### Task goal
Restate word for word the lines in the listing below, starting at the line containing "optB88-vdW//r2SCAN+rVV10 run on amorphous" and ending at the line containing "rev-vdW-DF2//r2SCAN+rVV10 run on OH/H-terminated", both included; leave out the rest.
**** Dataset entries ****
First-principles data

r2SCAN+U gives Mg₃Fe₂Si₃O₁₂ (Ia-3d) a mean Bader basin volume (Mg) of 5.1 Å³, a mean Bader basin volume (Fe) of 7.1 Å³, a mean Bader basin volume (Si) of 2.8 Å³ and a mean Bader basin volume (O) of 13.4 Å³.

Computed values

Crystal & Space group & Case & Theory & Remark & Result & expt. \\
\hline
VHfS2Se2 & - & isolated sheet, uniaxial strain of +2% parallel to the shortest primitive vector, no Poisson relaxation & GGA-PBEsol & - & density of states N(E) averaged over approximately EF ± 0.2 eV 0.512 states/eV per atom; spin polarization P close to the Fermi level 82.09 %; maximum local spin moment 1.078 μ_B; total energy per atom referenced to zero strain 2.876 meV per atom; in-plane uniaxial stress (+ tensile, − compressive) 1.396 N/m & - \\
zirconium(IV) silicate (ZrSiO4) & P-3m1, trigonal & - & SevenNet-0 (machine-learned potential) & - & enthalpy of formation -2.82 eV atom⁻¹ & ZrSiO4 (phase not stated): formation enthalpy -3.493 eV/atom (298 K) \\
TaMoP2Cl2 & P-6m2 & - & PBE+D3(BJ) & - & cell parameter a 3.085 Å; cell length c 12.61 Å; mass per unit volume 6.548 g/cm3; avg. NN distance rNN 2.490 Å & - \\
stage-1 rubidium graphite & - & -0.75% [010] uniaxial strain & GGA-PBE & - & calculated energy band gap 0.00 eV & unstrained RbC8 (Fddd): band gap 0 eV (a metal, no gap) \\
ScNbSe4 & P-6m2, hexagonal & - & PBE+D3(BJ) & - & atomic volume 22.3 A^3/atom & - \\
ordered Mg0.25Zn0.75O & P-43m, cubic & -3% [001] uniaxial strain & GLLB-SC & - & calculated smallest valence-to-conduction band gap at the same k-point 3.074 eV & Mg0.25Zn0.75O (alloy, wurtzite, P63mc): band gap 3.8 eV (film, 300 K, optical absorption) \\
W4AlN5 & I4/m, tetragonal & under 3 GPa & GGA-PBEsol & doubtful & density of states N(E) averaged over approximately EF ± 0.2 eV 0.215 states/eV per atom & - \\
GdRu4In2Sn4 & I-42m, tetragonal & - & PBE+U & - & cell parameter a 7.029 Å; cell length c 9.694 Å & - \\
****
**** Dataset entries ****
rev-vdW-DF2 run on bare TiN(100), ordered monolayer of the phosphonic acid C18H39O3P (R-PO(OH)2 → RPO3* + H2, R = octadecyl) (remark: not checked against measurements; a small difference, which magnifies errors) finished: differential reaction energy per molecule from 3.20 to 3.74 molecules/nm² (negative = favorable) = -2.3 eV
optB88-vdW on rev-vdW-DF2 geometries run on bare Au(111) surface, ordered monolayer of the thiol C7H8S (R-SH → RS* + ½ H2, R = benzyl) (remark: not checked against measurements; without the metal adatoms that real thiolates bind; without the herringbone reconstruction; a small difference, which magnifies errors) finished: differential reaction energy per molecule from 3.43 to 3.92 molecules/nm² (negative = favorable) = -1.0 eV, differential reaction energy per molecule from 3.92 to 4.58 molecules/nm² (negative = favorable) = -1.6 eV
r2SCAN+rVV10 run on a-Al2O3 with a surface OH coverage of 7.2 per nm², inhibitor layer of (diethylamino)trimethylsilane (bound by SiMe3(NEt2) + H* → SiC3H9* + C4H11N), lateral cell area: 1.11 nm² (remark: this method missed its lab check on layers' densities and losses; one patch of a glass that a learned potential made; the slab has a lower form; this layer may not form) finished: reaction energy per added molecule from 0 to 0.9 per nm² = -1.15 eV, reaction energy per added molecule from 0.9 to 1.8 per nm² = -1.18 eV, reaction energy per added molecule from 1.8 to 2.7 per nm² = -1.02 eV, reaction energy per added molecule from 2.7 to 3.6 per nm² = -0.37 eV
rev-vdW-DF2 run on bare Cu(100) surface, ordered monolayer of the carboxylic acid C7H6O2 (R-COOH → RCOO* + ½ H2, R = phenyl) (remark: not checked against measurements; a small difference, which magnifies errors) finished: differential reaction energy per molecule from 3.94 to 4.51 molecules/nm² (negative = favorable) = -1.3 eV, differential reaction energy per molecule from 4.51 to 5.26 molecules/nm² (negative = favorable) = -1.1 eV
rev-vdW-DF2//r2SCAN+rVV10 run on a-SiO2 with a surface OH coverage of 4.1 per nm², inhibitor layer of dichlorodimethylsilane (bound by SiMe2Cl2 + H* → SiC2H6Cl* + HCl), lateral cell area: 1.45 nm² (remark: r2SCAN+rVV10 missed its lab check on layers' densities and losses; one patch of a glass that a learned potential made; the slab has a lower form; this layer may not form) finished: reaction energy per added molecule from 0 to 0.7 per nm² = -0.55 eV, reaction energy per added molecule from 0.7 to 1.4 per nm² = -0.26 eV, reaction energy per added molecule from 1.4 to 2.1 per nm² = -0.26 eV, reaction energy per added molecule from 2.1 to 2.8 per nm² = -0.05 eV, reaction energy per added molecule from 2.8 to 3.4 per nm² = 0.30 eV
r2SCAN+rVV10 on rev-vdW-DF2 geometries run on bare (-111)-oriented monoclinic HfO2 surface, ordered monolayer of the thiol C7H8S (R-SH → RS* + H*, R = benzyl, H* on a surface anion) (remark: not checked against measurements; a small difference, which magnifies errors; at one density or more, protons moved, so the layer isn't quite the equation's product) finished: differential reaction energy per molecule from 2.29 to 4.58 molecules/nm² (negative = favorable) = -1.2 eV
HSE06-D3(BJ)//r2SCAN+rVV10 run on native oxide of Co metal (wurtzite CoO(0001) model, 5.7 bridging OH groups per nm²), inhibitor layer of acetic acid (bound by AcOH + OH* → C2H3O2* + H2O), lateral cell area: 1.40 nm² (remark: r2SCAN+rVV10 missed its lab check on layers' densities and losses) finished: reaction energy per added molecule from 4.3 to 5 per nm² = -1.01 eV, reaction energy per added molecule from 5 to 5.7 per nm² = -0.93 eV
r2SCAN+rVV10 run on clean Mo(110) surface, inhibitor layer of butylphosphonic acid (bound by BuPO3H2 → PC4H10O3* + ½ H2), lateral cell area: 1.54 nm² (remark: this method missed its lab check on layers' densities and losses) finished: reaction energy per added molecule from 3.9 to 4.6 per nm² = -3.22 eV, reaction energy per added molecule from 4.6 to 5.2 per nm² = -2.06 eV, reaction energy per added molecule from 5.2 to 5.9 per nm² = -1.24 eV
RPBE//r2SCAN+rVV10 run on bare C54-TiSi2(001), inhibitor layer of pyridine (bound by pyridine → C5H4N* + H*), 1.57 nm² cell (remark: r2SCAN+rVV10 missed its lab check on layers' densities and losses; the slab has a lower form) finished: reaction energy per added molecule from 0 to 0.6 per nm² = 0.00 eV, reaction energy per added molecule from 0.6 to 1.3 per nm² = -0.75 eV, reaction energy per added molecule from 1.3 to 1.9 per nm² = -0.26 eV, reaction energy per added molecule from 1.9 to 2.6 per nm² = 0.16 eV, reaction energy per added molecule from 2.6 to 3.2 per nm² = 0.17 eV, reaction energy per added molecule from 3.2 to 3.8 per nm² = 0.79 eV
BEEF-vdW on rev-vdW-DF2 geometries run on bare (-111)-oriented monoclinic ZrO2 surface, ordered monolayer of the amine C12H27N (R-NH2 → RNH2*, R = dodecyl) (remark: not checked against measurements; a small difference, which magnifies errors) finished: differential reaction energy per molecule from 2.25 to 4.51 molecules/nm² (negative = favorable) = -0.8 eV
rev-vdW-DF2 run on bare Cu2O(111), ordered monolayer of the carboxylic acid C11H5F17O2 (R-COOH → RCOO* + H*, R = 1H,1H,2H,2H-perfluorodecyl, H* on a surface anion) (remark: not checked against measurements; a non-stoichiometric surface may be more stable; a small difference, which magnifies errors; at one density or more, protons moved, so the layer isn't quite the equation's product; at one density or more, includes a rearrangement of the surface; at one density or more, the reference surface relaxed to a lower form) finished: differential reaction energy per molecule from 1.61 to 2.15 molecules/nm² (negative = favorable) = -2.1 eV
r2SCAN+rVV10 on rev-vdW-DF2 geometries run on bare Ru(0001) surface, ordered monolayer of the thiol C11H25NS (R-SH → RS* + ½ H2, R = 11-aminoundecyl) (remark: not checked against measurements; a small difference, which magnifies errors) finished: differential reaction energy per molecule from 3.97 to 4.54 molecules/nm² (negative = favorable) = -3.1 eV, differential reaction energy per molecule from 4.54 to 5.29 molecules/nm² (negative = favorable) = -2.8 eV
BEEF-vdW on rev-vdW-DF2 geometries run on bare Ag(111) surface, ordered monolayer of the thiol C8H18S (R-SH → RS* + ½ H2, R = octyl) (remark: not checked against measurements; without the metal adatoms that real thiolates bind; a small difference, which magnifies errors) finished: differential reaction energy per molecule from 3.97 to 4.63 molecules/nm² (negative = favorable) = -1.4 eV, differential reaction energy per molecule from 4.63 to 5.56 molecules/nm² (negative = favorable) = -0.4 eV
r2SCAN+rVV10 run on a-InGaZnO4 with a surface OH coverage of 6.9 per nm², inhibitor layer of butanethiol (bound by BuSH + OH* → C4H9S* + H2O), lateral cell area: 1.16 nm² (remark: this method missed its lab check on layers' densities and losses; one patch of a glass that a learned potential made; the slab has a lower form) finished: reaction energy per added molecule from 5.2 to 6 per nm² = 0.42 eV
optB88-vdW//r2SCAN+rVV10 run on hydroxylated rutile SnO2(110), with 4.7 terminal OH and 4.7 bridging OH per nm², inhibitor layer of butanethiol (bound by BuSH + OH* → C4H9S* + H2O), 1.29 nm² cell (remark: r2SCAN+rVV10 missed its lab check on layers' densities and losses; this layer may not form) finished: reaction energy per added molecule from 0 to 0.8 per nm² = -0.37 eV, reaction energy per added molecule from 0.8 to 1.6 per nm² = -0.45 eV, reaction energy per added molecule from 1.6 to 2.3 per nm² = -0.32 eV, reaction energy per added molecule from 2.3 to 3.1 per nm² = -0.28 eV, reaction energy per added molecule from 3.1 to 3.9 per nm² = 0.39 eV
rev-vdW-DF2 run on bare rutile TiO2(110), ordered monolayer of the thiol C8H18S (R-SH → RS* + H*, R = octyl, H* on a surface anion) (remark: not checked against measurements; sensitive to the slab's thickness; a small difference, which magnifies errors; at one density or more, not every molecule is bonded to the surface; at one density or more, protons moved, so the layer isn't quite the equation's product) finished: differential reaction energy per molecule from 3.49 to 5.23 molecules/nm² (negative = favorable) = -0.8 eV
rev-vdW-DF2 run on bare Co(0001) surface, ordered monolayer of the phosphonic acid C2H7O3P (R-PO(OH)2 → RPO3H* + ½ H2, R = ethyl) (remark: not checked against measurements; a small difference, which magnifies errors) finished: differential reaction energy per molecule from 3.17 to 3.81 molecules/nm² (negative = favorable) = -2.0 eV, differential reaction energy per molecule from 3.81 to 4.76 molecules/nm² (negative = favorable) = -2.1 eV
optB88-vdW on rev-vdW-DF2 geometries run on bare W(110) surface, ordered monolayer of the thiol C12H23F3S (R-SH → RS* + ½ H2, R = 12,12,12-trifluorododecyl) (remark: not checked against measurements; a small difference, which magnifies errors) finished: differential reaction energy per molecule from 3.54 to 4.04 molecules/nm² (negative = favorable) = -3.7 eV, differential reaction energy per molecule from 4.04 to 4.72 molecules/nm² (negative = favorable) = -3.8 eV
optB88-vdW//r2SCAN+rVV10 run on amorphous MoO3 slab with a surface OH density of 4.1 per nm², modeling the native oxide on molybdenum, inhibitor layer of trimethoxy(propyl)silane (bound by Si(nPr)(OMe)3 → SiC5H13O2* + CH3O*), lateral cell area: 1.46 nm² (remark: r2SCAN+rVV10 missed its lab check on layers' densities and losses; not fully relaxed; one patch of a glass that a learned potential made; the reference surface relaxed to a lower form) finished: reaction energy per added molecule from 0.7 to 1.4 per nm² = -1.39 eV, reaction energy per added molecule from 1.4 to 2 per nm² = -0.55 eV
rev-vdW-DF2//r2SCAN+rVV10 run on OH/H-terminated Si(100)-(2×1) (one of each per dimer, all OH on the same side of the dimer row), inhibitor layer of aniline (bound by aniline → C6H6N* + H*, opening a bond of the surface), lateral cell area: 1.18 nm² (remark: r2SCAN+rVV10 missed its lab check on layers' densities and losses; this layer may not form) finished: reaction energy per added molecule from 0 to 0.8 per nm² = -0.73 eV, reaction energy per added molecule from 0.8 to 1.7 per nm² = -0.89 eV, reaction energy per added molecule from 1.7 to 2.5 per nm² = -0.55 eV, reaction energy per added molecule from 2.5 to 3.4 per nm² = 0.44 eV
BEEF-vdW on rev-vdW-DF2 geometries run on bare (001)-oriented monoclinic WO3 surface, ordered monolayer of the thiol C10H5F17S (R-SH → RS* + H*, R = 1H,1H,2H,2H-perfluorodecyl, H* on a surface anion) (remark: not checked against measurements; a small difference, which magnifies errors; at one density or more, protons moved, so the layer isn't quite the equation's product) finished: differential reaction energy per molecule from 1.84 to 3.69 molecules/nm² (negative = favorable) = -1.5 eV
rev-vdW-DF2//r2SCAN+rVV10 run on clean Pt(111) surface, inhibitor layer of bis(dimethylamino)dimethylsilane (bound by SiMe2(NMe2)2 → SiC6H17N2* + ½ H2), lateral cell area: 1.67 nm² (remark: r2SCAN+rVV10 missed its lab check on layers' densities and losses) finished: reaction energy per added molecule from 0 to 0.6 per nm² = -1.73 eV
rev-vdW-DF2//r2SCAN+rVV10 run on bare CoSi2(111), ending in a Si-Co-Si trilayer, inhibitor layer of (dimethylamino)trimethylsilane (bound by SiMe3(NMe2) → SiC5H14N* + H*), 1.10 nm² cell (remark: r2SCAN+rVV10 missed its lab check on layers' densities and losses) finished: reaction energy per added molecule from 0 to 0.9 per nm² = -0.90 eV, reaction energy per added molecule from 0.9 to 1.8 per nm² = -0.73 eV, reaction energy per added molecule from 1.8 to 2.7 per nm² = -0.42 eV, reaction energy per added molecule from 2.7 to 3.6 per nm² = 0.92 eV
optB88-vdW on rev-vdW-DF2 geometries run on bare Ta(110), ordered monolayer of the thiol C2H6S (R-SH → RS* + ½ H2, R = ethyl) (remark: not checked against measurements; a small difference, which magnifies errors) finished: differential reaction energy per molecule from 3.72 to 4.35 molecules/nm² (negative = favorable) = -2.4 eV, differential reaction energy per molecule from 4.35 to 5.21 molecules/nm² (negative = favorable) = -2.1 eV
****
### Exercise response
optB88-vdW//r2SCAN+rVV10 run on amorphous MoO3 slab with a surface OH density of 4.1 per nm², modeling the native oxide on molybdenum, inhibitor layer of trimethoxy(propyl)silane (bound by Si(nPr)(OMe)3 → SiC5H13O2* + CH3O*), lateral cell area: 1.46 nm² (remark: r2SCAN+rVV10 missed its lab check on layers' densities and losses; not fully relaxed; one patch of a glass that a learned potential made; the reference surface relaxed to a lower form) finished: reaction energy per added molecule from 0.7 to 1.4 per nm² = -1.39 eV, reaction energy per added molecule from 1.4 to 2 per nm² = -0.55 eV
rev-vdW-DF2//r2SCAN+rVV10 run on OH/H-terminated Si(100)-(2×1) (one of each per dimer, all OH on the same side of the dimer row), inhibitor layer of aniline (bound by aniline → C6H6N* + H*, opening a bond of the surface), lateral cell area: 1.18 nm² (remark: r2SCAN+rVV10 missed its lab check on layers' densities and losses; this layer may not form) finished: reaction energy per added molecule from 0 to 0.8 per nm² = -0.73 eV, reaction energy per added molecule from 0.8 to 1.7 per nm² = -0.89 eV, reaction energy per added molecule from 1.7 to 2.5 per nm² = -0.55 eV, reaction energy per added molecule from 2.5 to 3.4 per nm² = 0.44 eV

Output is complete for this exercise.